Garment workers walk along the Confederation de la Russia Boulevard in Phnom Penh, Cambodia, during a lunch break. (Photo: Khan Sokummono/VOA Khmer)

Garment workers walk along the Confederation de la Russia Boulevard in Phnom Penh, Cambodia, during a lunch break. (Photo: Khan Sokummono/VOA Khmer)

Income tax on workers will not include performance bonuses and some other additional payments, according to an order issued by Finance Minister Aun Pornmoniroth.

Union leaders on Friday said that exempting workers’ bonuses from tax calculations would go some way towards improving standards of living, which they say are falling despite pledged minimum wage increases.

In future, income tax on workers will not include performance bonuses and some other additional payments, according to an order issued by Finance Minister Aun Pornmoniroth on October 6.
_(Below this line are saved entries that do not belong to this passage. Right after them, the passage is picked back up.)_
First-principles data

Within PET-MAD-S 1.6+D3(BJ) (machine-learned potential), Sb2 Se1 Te2 (C2/m, monoclinic) is found to have an atomic volume of 31 Å3/atom. Experiment gives Sb2 Se1 Te2 (R-3m) a volume of 30.32 Å³/atom (302 K, diffraction).

Within PET-OMAD-S (machine-learned potential), substitutional In on the Zn site (In_{Zn}) in V1 Zn3 (Pm-3m, cubic) (1 of 24 replaced) is found to have a ΔE_sub of 0.4 eV.

Ca2N (R-3m) was studied in GGA-PBE, where its DOS within ~0.4 eV of EF equals 0.314 states/eV per atom.

Within SevenNet-l3i5 (machine-learned potential), Cd1 Mg1 O4 Zn2 (P3m1, trigonal) is found to have an atomic volume of 13 Å3/atom.

Within optB88-vdW, Nb1 O8 Ta1 Ti2 (Immm, orthorhombic) is found to have a formation energy of -3.3 eV per atom.

NaCl-type HoBi (0 0 1) (d_slab = 6.3 Å) was studied in GGA-PBE (remark: doubtful: the cells may be in different spin or electronic states, so their differences needn't come from the stated change), where its net magnetic moment μ equals 2.0 μB per atom.

Within GGA-PBEsol, substitutional C on the N site (C_{N}) in rock-salt TiN (1 of 16 replaced) is found to have a ΔE_sub of 1.9 eV.

Within LAK, Al10 Mo1 W1 (P312, trigonal) is found to have a DOS within ~0.4 eV of EF of 0.175 states/eV per atom.

Within DFT-LDA, a (110) thin film of Mo (≈9-Å-thick layer) is found to have an a of 3.115 Å, a cell length b of 4.406 Å, a mean NN distance of 2.613 Å and a geometric thickness (center to center of the outermost atoms) of 6.404 Å.

A (110) film of FePt (about 8 Å thick, with Mn for the outermost Fe) was studied in GGA-PBEsol, where its DOS within ~0.2 eV of EF equals 0.864 states/eV per atom, its spin polarization near the Fermi level equals -28.31 % and its largest single-site spin moment (m_max) equals 3.898 Bohr magnetons.

A nanosheet of Ge1 I2 La1 Y1 (R3m, rhombohedral) (layer number N = 1) was studied in DFT-LDA, where its cleaving energy equals 0.1 J/m2.

Within GGA-PBEsol, Al1 Ru1 Ti2 (1 1 0) (P4/mmm, tetragonal) (d_slab = 4.4 Å) is found to have a mean NN distance of 2.545 Å, a geometric slab thickness excluding atomic radii of 2.711 Å and a shortest interatomic distance d_min of 2.472 Å.

Within GGA-PBEsol, Co3NiPd4 (R-3m) is found to have a net magnetic moment μ of 1.0 μB per atom.

Ag2 Mg1 (C2/m, monoclinic) was studied in GGA-PBE, where its shortest interatomic distance d_min equals 2.877 Å.

A neutral O interstitial (O_{i}) in Ge1 Si1 Sn2 (R3m, rhombohedral) (28 atoms per supercell, pure elements as reference) was studied in SCAN (remark: doubtful: it includes the strain energy of another functional's geometry), where its E_f equals -3.3 eV.

Within r²SCAN, the neutral Si vacancy (V_{Si}) (site 5 of 5) in Ge5 Pb2 Si5 (P3m1, trigonal) (36 atoms per supercell, pure elements as reference) is found to have an E_f of -0.3 eV.

Substitutional Ta on the Mo site (Ta_{Mo}) (site 2 of 4) in Mo4 S3 Se5 (Cm, monoclinic) (1 of 8 replaced) was studied in r²SCAN+D3(BJ), where its a equals 25.86 Å, its cell length b equals 3.279 Å, its cell parameter along the c axis equals 5.671 Å, its mean dopant-site bond length (CN = 6) equals 2.524 Å and its volume change per atom equals 0.372 %.

Within rev-vdW-DF2, a nanosheet of Bi4 Ge1 Sn1 Te8 (C2/m, monoclinic) (layer number N = 1) is found to have a cleaving energy of 0.3 J/m2.

Ge substituting for N (next to 3 Al and 1 Ga) in GaAlNP (Pm) (1 in 8) was studied in GGA-PBEsol, where its ΔE_sub equals 2.1 eV.

Within GGA-PBE, Al substituting for Zn (site 3 of 3) in CdZn5 (P-6m2) (1 in 20) is found to have a DOS within ~0.4 eV of EF of 0.310 states/eV per atom.

Cu1 Ni1 (1 1 0) (C2/m, monoclinic) (d_slab = 7.1 Å) was studied in r²SCAN (remark: doubtful), where its work function Φ equals 4.2 eV.

Co2 Pd1 Pt1 (1 1 0) (Pmmm, orthorhombic) (d_slab = 8.7 Å) was studied in GGA-PBE, where its work function Φ equals 5.0 eV.

VS2 (P-3m1) was studied in PBE+D3(BJ), where its formation energy equals -1.0 eV per atom.

A nanosheet of S3 Se5 Sn4 (Cm, monoclinic) (layer number N = 1) was studied in PBE+D3(BJ), where its cleaving energy equals 0.4 J/m2.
DFT results

We ran PET-OMat-S (machine-learned potential) on CuAu-ordered InGaSb2 in P-4m2 and found that its volume per atom is 33 Å³/atom.
We ran PET-OMat-S (machine-learned potential) on HfSi$_{2}$C$_{3}$ in P3m1, #156 and found that its volume per atom is 12 Å³/atom.
When PtCo$_{3}$SiS$_{2}$ in R$\bar{3}$m, #166 (P = 15 GPa) is calculated with PBEsol, the volume per atom is 12 Å³/atom.
We ran r2SCAN+D3(BJ)-ATM on MgCd$_{2}$S$_{2}$Se in P3m1, #156 and found that its volume per atom is 25 Å³/atom.
When InBN$_{2}$ in P3m1, #156 is calculated with rev-vdW-DF2, the volume per atom is 10 Å³/atom.
When GeSn$_{2}$ in P$\bar{3}$m1, #164 is calculated with PET-OMat-S (machine-learned potential), the volume per atom is 32 Å³/atom.
When LiLaRu2O6 in P4/mmm is calculated with PBE, the volume per atom is 12 Å³/atom.
When Pb$_{2}$ZrTiO$_{6}$ in I4mm, #107 (-0.75% equibiaxial strain in (001)) is calculated with PET-OMat-S (machine-learned potential), the volume per atom is 14 Å³/atom.
We ran r2SCAN on Sc$_{5}$Al$_{3}$N$_{8}$ in R$\bar{3}$m, #166 and found that its volume per atom is 10 Å³/atom.
We ran r2SCAN on AgCuPdSn in R3m, #160 (P = 3 GPa) and found that its volume per atom is 16 Å³/atom.
We ran EAM (force field) on gamma-TiAl and found that its volume per atom is 17 Å³/atom.
Measurements on unstrained FeB (Pnma) find a volume of 8.23 Å³/atom (300 K, diffraction). We ran PBE on β-FeB in Pnma, #62 (-1.5% equibiaxial strain in (001)) and found that its volume per atom is 8 Å³/atom.
We ran GFN1-xTB (tight binding) on NbTi$_{5}$O$_{12}$ in C2/m, #12 (-2.4% equibiaxial strain in (001)) and found that its volume per atom is 9 Å³/atom.
When Ba$_{2}$ZrSnO$_{6}$ in P4/mmm, #123 (uniaxial strain ε = -0.5% along [100]) is calculated with WC, the volume per atom is 14 Å³/atom.
We ran PET-MAD-S 1.6 (machine-learned potential) on Sn$_{2}$Ge$_{5}$Si in P3m1, #156 and found that its volume per atom is 26 Å³/atom.
We ran PBEsol on Nb$_{2}$AlC MAX phase and found that its volume per atom is 14 Å³/atom.
We ran PBEsol on KTa$_{3}$O$_{8}$ in Pmmn, #59 and found that its volume per atom is 16 Å³/atom.
We ran MACE-MPA-0 (machine-learned potential) on Rh$_{4}$Ti$_{3}$Al in Im$\bar{3}$m, #229 and found that its volume per atom is 15 Å³/atom.
In experiments on unstrained SiC (F-43m), the volume is 10.35 Å³/atom (diffraction). We ran MACE-MPA-0 (machine-learned potential) on 3C-SiC (uniaxial strain ε = +1.2% along [110]) and found that its volume per atom is 11 Å³/atom.
We ran r2SCAN on Fe$_{7}$Ru in P$\bar{6}$m2, #187 (P = 4 GPa) and found that its volume per atom is 10 Å³/atom.
When MgSiPAs in R3m (-1.5% biaxial strain in the (0001) plane) is calculated with PBEsol, the volume per atom is 22 Å³/atom.
We ran PBE on Hf2Ti2C3N in R3m (at 12 GPa) and found that its volume per atom is 11 Å³/atom.
We ran PET-OMat-S (machine-learned potential) on GaAlP$_{2}$ in R3m, #160 (P = 3 GPa) and found that its volume per atom is 20 Å³/atom.
We ran PBE on TiW in Pm$\bar{3}$m, #221 (+1% equibiaxial strain in (001)) and found that its volume per atom is 16 Å³/atom.
We ran PBE on In$_{2}$AlAs$_{2}$Sb in P3m1, #156 (-2.4% equibiaxial strain in (0001)) and found that its volume per atom is 29 Å³/atom.
We ran SevenNet-0+D3(BJ) (machine-learned potential) on HfZrSe$_{4}$ in I4$_{1}$/a, #88 and found that its volume per atom is 23 Å³/atom.
We ran SevenNet-0 (machine-learned potential) on Ga$_{3}$V$_{3}$N$_{8}$ in P$\bar{6}$, #174 and found that its volume per atom is 14 Å³/atom.
As measured, unstrained ZnS (10-layer polytype, P63mc) has a volume of 19.76 Å³/atom (diffraction). We ran PET-OMat-S (machine-learned potential) on 10H-ZnS in P63mc (+1.5% uniaxial strain along [11-20]) and found that its volume per atom is 20 Å³/atom.
We ran MACE-MPA-0 (machine-learned potential) on Ti$_{2}$PdZn in P4/mmm, #123 and found that its volume per atom is 16 Å³/atom.
When HfTiO$_{4}$ in I$\bar{4}$m2, #119 (+2.4% equibiaxial strain in (001)) is calculated with r2SCAN, the volume per atom is 13 Å³/atom.
We ran LDA on RuCu$_{2}$Al$_{6}$ in I4/mmm, #139 (P = 4.5 GPa) and found that its volume per atom is 15 Å³/atom.
When PbSiGe6 in Amm2 (+0.8% uniaxial strain along [010]) is calculated with GFN1-xTB (tight binding), the volume per atom is 26 Å³/atom.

The additional payments covered by the plan include cash payments for transportation costs to and from the workplace, meals, social security fund payments, health insurance and maternity care.

“In order to raise the standard of living and enhance daily work performances of workers, employees of all factories and enterprises, some bonuses that workers obtained from their work have to be excluded from being calculated with tax on salary,” the directive reads.

Ath Thorn, president of the Cambodian Labor Confederation, told VOA Khmer that the order was the result of lobbying from unions, adding that he thought the government’s decision was an attempt to “attract workers for political support”.

He added that unions have requested that all income be tax exempt for workers earning under 1 million riel (about $245), but they have not yet received a response.

In late September, a new minimum wage of $153 for 2017 was announced for workers in the garment sector, up from $140 at present.

Yang Sophoan, president of the Cambodian Alliance of Trade Unions, said that even with the announced tax exemption, workers would still be unable to “afford to live in dignity”.

Vong Sey Visoth, secretary of state at the Ministry of Economy and Finance, could not be reached.

The union leaders added that they wanted to see the government doing more to stymie inflation to keep the prices of basic goods low.